Nickolay Mladenov told the Security Council that a “fragile calm” had returned to the region but that the situation remained “extremely tense” following reports that Hamas had agreed to a truce.

“I am concerned that we may once again be facing another very dangerous escalation of violence in Gaza with potentially catastrophic consequences,” Mladenov told a council meeting on the Middle East.

“The last two days have shown how precipitously close we came to the brink of war once again.”

Israel kept up air strikes on Gaza on Tuesday despite the ceasefire claim.

The United Nations is working with Egypt to ensure a the truce takes hold to avoid the outbreak of a fourth war in the Palestinian enclave.

Mladenov urged the council to condemn the “continued indiscriminate firing of rockets by Hamas towards Israel” and also to call on all sides to show restraint. Israeli Prime Minister Benjamin Netanyahu earlier told a US pro-Israel lobby group that he was ready to order further action in Gaza and “do what is necessary to defend our people and to defend our state.”

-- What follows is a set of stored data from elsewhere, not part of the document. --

DFT (r2SCAN) gives Y₂Rh₃Al (space group R3̄m, #166) (remark: metallic, and in good metals electrons carry most of the heat) an electronic thermal conductivity by Wiedemann Franz at 300 K of 37 W/(m K), a bulk over shear modulus of 2.74, a longitudinal sound speed of 5.06 km/s, a transverse sound speed of 2.51 km/s, a mean sound speed of 2.81 km/s, a Debye temperature of 321 K and a minimum lattice thermal conductivity of 0.82 W/(m K).

r2SCAN + SOC gives Ba3V2O8 (space group R-3m) a valence spin splitting of 0.00 meV, a valence spin splitting coefficient α of 0.00 eV Å, a conduction spin splitting of 0.00 meV and a conduction spin splitting coefficient α of 0.00 eV Å.

DFT (r2SCAN) gives BaAcPd₂P₂ (space group P3̄m1, #164) a reflectance (450 nm) of 23 %, a reflectance (550 nm) of 43 %, a reflectance (633 nm) of 43 % and a reflectance (650 nm) of 42 %.

DFT (r2SCAN) predicts that NiIr₃Si₂ (space group P4̄m2, #115) has an interband ε2 (3 eV) of 8.9 and an interband ε2 (5 eV) of 8.3.

DFT (r2SCAN) predicts that BaCaB₂O₅ (space group P2₁/c, #14) has a volume of 13.8 Å³/atom.

DFT (r2SCAN) gives Zn₆Ga₂Al (space group C2/m, #12) a reflectance (450 nm) of 81 %, a reflectance (550 nm) of 80 %, a reflectance (633 nm) of 78 % and a reflectance (650 nm) of 77 %.

DFT (r2SCAN) predicts that NbCuGaAl (space group Pmmm) has a states at the Fermi level per eV per atom of its element (Nb 4d) of 0.55, a states at the Fermi level per eV per atom of its element (Cu 3d) of 0.068, a states at the Fermi level per eV per atom of its element (Ga 4s) of 0.005, a states at the Fermi level per eV per atom of its element (Ga 4p) of 0.10 and a states at the Fermi level per eV per atom of its element (Al 3p) of 0.077.

DFT (r2SCAN) predicts that PrPdAl (space group P6̄2m, #189) has a states at the Fermi level of 0.59 per eV per atom.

“A new conflict will be devastating for the Palestinian people. It will have consequences for Israelis, who live in the vicinity of the Gaza perimeter, and it is likely to have regional repercussions,” Mladenov warned.

The envoy also reported that Israel’s settlement expansion in the West Bank and East Jerusalem had continued despite a 2016 resolution demanding an end to the building of the Jewish outposts.

More than 3,000 units have been approved or tendered in the occupied West Bank — the largest batch of new settlements since May 2018, said Mladenov. Ealrier during the day, Cross-border fighting between Israel and Hamas abated after a day of Palestinian rocket attacks and Israeli air strikes but Israel said it reserved the right to strike again and kept its troops and tanks massed at the Gaza frontier.

The biggest Israeli-Palestinian escalation in months, which began on Monday with the longest-range Palestinian rocket attack to cause casualties in Israel for five years, appeared to have been curbed overnight by Egyptian mediation.

But even if brought to an end, the crisis could have an impact on an Israeli election in two weeks in which right-wing Netanyahu says he must stay in power to keep Israelis safe.

The border fell quiet on Tuesday morning after Hamas and the Islamic Jihad group, which also took part in the fighting, said Egypt had brokered a truce.

As in past escalations that ended with Egyptian mediation, Israel denied it had agreed to a ceasefire with Hamas, which it views as a terrorist group.

“Netanyahu is trying to portray himself as a hero to his people, therefore he publicly denies the understanding reached with the Egyptians,” Islamic Jihad official Khader Habib said. “Resistance factions are committed to calm as long as the enemy abides by it.” Rocket warning sirens, which had sounded in Israeli towns near the border on Monday night, fell silent by morning.

Meanwhile a peace process aimed at ending the Israel-Palestinian conflict based on a two-state solution has all but collapsed. In the morning, with the bombing having stopped, Gazans picked through the rubble of destroyed buildings to search for valuables and documents. Some Gaza universities were shut but schools were open, although many families kept children home.

“We don’t want war, but if Israel wants it then what should we do? We ask our factions to respond,” said Mohammad Sayed, 40. “But we hope Egypt reaches a deal to end this.”

Officials at a Palestinian university in the West Bank say undercover Israeli forces have raided the campus and arrested three students.

Lubna Abdelhadi, a spokeswoman for the Bir Zeit University, says the armed commandos, disguised as locals, entered the campus early on Tuesday and grabbed the students, believed to be Hamas activists, while they were sleeping.

The students were apparently hiding on campus to try and avoid arrest. The raid happened as Israel and Hamas traded fire overnight after a rocket attack from Gaza struck a home in central Israel early on Monday.